======== GIVEN TEXT ========

Now, her relationship with the church is more complicated. She has questioned whether or not she can or should remain Catholic. There are aspects of her faith that she still likes, but some teachings and attitudes make staying Catholic “an uphill battle.”
But when people at St. Mary Magdalene parish started an LGBTQ ministry, she wanted to learn more, the article explained: “She decided to reach out to the new LGBTQ ministry group. In part, she was looking for a space to work through these questions. But she was also looking for a community where she could be herself, where she could be ‘seen’ within the church.”
“People say things like, ‘Oh, if you’re not happy, you just leave,’” Jane shared. “But I feel like it’s more complicated than that.”
Some LGBTQ people and their allies are surprised the first time they hear about affirming Catholic LGBTQ ministries, because they have only heard negative messages from the church previously. But in Pittsburgh, momentum is gathering behind such efforts.
Deacon Keith Kondrich of St. Joseph the Worker parish said that the church has a responsibility to listen to LGBTQ people’s experiences because it is “the only way to have any kind of healing.”
Educating Pittsburgh Catholics about homophobia is also part of LGBTQ ministry, the deacon said. For example, when his parish prayed for an end to LGBTQ youth suicide on Respect Life Sunday, some parishioners were upset. But, the deacon explained, “When there’s pushback on a prayer, it opens up an opportunity to say, ‘Hey, guess what? There are people probably sitting in the pew next to you who are afraid. They’re afraid. We can’t have that. That’s not who we are as a community.’”

========

→ WORK ITEM
Use the text on LGBTQ ministry among Pittsburgh Catholics to answer these short questions.
(a) At which parish did people start the LGBTQ ministry that the woman wanted to learn more about?
(b) Which deacon belongs to St. Joseph the Worker parish?
(c) On what day did the deacon's parish pray for an end to LGBTQ youth suicide?

======== ENTRIES SUPPLIED ========

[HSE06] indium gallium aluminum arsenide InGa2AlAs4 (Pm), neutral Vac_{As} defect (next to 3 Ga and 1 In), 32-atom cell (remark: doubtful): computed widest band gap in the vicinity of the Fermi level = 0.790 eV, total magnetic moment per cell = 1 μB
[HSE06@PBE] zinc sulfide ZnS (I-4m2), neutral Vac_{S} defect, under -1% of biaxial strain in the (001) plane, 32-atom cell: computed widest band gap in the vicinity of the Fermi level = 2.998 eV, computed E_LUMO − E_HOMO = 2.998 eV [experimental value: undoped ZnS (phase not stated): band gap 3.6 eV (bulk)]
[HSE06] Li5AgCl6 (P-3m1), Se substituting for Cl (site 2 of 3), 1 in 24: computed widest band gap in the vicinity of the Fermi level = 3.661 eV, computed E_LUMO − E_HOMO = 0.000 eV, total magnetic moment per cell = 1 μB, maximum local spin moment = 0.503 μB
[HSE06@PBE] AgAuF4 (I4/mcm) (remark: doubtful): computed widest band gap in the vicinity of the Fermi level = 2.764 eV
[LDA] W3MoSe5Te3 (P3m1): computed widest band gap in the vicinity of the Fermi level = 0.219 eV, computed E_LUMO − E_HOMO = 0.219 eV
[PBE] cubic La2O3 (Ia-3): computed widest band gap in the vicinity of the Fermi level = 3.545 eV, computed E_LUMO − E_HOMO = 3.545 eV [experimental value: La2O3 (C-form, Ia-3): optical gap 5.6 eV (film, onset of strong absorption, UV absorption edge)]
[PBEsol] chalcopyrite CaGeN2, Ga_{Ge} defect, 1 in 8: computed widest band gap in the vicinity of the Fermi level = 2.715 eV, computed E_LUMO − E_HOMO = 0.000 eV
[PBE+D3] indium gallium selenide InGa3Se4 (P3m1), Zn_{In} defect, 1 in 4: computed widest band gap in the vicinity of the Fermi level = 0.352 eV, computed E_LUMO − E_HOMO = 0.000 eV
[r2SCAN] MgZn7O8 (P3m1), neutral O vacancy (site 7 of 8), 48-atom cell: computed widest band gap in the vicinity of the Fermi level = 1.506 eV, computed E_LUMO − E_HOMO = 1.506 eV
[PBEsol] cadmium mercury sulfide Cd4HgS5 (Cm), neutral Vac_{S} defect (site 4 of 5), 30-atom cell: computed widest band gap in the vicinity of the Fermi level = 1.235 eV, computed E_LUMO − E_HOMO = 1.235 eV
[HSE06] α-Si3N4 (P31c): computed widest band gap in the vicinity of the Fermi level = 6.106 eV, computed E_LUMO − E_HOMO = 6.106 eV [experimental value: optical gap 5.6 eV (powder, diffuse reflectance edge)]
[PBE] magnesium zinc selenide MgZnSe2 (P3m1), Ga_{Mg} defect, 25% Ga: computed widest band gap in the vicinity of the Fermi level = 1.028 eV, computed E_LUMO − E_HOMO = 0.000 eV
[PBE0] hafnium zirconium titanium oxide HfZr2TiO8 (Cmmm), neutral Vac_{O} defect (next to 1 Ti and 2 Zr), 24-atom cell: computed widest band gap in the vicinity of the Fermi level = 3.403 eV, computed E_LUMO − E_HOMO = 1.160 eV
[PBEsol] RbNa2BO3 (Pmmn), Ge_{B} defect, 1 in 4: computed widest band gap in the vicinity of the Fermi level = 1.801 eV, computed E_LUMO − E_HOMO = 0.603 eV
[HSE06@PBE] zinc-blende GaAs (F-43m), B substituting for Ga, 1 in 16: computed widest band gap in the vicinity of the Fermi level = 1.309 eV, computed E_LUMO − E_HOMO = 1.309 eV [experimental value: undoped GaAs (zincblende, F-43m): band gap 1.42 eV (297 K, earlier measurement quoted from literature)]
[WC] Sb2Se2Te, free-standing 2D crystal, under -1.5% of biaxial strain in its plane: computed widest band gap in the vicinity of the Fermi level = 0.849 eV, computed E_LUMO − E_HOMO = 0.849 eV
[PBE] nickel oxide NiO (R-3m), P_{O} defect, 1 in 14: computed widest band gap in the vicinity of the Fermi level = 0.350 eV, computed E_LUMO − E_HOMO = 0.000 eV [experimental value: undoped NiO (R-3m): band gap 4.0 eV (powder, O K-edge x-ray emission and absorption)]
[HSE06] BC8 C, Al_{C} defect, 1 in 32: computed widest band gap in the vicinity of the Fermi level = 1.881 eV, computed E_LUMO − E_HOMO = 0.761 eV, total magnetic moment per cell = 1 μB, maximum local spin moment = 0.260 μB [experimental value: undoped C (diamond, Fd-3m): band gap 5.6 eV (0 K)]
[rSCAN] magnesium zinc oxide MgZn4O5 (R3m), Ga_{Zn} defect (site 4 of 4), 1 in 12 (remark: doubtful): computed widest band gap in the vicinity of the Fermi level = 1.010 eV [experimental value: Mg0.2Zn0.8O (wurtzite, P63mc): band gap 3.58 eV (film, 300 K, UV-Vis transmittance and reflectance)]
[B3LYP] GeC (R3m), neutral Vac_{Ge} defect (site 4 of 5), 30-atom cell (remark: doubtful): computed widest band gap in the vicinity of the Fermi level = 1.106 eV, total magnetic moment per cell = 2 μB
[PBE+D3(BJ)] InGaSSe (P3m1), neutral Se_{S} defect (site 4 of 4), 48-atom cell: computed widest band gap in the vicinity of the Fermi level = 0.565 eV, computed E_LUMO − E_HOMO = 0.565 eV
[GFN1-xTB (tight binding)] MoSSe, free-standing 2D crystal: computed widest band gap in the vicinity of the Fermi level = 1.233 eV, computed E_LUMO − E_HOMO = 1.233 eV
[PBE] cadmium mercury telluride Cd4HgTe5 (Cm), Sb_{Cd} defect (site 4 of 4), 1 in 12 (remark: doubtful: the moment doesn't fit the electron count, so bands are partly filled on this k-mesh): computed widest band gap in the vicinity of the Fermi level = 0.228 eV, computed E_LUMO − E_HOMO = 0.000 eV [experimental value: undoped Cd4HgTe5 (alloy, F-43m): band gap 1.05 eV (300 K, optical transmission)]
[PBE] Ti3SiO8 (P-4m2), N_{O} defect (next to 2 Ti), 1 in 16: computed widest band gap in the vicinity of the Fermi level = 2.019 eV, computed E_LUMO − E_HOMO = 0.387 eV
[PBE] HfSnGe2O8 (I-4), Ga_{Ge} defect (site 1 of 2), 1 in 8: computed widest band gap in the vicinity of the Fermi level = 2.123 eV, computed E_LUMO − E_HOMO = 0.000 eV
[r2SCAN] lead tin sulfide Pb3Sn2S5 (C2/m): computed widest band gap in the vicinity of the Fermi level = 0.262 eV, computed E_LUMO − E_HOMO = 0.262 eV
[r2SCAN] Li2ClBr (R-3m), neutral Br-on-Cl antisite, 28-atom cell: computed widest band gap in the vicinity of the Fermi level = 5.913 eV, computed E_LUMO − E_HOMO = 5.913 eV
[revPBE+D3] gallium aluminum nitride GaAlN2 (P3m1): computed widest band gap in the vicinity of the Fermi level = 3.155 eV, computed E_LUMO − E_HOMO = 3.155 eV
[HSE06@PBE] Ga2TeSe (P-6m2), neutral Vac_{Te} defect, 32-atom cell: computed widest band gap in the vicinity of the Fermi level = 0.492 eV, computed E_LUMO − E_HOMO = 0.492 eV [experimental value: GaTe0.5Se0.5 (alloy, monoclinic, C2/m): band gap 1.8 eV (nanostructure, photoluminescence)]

========
======== ENTRIES SUPPLIED ========

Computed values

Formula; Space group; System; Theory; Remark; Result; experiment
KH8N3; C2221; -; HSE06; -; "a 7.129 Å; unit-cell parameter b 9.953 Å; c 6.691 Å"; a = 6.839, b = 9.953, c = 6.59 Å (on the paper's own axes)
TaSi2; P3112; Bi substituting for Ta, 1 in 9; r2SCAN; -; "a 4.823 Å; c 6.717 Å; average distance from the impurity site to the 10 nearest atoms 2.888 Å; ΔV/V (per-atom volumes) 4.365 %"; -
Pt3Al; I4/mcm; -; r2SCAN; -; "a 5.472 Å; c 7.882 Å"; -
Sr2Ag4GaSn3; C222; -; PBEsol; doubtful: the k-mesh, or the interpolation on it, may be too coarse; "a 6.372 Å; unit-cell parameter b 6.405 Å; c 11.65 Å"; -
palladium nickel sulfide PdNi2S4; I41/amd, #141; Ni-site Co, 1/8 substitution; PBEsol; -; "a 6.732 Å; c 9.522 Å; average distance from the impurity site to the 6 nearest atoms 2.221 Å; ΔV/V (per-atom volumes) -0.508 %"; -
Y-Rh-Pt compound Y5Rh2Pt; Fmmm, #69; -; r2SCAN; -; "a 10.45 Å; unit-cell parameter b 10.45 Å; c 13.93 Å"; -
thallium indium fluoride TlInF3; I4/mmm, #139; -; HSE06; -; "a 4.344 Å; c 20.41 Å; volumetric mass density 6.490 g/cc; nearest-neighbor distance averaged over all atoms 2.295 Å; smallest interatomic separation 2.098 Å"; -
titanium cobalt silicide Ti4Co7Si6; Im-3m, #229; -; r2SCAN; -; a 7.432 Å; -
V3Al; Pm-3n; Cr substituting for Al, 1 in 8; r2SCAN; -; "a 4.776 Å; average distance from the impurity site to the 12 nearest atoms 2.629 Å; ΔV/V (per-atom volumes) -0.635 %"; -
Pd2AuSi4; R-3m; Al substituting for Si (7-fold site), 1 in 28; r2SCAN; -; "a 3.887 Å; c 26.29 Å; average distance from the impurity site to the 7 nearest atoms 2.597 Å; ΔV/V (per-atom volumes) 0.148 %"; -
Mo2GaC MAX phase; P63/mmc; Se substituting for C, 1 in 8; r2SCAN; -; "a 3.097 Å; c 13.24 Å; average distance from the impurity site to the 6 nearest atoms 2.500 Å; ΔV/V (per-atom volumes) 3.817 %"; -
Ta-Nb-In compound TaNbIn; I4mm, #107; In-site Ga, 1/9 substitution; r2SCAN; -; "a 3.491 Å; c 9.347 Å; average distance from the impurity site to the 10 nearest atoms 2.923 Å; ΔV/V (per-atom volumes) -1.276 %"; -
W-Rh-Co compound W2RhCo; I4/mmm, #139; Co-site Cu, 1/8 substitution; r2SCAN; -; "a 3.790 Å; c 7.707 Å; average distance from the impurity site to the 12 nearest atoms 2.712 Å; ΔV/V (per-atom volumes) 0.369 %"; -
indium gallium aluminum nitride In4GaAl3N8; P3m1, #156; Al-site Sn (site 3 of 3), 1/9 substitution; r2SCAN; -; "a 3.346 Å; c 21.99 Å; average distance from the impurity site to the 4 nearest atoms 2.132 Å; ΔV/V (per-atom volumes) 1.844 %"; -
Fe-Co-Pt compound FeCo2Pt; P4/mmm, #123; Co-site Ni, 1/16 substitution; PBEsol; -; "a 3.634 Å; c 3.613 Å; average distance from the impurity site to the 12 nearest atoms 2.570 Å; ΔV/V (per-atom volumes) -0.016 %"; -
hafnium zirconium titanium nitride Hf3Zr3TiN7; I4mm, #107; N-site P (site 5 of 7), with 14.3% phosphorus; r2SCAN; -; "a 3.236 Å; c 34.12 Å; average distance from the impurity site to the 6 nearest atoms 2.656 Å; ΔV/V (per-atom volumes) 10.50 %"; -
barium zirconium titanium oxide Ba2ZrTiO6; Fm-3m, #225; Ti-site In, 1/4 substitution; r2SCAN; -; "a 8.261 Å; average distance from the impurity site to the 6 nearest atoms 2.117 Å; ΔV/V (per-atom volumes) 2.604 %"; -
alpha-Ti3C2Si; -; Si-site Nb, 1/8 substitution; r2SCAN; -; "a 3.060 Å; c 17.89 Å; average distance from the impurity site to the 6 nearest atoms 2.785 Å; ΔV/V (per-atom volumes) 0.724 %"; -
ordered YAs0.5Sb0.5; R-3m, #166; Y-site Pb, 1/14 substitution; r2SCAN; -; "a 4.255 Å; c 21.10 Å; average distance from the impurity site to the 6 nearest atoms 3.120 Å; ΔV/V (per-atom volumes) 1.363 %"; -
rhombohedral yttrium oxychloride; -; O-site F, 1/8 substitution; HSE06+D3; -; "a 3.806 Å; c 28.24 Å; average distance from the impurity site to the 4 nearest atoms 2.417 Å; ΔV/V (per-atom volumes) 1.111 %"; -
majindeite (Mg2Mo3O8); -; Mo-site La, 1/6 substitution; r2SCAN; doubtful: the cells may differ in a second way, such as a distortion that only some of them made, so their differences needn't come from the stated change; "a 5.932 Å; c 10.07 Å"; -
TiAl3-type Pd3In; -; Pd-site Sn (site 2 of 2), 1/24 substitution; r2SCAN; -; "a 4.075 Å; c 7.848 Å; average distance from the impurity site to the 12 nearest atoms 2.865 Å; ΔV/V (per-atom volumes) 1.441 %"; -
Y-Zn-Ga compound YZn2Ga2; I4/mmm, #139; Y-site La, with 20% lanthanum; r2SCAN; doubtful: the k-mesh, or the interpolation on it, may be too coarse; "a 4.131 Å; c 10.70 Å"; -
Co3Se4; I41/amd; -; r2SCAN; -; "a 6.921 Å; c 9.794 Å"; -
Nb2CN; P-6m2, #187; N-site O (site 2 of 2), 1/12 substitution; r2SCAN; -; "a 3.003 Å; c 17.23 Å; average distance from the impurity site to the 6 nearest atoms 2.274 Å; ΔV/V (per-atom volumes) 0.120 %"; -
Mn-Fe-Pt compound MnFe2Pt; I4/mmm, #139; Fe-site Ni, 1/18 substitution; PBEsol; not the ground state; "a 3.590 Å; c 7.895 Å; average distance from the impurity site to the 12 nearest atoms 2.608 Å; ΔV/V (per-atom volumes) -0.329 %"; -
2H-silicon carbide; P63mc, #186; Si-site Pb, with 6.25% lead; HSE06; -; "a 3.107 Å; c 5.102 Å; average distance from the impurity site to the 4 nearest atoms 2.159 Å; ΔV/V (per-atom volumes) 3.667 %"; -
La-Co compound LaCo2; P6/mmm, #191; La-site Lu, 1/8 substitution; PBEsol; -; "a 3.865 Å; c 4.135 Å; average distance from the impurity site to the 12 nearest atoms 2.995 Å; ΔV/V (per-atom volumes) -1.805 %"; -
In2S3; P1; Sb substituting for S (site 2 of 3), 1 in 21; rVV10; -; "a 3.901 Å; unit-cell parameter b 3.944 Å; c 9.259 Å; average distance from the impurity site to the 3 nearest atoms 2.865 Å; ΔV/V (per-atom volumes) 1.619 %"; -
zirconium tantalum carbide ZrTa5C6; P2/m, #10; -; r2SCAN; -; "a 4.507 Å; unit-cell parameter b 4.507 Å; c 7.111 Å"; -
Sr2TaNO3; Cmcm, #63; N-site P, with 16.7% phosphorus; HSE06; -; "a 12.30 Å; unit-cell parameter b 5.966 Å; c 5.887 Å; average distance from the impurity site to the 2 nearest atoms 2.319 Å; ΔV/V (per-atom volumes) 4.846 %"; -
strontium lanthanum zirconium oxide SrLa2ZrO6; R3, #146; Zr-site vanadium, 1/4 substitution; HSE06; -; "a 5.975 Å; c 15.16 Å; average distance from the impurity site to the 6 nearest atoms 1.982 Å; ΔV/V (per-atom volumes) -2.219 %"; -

========
======== ENTRIES SUPPLIED ========

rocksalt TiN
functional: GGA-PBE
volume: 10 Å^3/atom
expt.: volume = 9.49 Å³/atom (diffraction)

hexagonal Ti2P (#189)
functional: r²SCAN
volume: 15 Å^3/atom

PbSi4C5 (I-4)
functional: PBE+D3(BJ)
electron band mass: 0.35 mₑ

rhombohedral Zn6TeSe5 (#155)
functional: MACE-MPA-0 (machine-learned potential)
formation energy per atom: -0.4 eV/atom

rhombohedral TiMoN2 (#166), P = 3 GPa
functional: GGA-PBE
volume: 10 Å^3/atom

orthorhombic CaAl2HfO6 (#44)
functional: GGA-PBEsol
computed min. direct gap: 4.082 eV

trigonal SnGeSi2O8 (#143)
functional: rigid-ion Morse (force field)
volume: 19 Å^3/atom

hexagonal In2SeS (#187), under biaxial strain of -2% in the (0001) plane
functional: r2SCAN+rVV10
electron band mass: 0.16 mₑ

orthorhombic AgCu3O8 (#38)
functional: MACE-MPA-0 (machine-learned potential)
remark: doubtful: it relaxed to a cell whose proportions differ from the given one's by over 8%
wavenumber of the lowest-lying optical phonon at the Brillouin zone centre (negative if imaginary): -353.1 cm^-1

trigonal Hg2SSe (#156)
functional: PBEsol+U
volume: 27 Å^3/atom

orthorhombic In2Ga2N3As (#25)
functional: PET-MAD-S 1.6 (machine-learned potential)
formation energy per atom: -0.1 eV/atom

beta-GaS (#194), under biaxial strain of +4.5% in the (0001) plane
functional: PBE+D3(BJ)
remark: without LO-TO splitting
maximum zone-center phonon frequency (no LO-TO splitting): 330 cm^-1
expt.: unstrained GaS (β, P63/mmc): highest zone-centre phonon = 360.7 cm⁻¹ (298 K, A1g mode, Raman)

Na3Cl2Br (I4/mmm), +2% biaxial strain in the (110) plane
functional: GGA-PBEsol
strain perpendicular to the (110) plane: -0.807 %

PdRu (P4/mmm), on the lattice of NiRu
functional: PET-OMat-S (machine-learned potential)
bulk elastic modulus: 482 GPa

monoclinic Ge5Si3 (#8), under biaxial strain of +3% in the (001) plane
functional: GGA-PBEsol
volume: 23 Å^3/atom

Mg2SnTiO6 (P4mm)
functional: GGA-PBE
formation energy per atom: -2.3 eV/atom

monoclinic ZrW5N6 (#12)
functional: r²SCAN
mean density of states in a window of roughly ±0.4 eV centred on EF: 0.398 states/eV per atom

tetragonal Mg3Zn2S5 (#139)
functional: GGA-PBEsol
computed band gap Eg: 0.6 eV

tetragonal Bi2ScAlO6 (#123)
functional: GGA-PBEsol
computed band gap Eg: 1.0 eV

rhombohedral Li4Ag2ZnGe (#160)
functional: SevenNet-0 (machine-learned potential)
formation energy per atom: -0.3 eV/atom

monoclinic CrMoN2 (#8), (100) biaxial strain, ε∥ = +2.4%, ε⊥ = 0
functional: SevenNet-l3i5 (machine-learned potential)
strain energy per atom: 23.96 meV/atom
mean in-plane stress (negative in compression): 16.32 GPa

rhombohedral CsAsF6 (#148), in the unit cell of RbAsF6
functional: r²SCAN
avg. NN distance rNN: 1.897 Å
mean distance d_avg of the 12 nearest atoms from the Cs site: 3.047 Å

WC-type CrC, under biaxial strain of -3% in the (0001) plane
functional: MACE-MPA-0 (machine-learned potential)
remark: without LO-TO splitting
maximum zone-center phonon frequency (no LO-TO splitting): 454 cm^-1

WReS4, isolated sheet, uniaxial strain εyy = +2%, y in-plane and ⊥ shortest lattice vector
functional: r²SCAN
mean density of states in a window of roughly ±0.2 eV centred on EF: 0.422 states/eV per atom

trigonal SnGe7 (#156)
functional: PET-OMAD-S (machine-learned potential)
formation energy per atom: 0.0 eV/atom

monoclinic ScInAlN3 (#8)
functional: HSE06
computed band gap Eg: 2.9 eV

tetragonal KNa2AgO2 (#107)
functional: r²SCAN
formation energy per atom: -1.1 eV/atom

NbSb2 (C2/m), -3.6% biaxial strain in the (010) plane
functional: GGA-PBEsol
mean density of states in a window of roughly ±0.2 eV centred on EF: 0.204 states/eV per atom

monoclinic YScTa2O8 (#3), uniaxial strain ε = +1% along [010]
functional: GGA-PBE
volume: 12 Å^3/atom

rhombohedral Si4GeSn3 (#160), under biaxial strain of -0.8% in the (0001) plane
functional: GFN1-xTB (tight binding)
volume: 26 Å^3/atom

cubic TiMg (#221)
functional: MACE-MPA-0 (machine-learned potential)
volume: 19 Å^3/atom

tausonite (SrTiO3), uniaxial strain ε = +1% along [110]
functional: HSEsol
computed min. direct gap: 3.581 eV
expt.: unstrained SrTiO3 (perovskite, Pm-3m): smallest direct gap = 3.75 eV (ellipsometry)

========

→ ANSWER SECTION
(a) St. Mary Magdalene parish
(b) Deacon Keith Kondrich
(c) Respect Life Sunday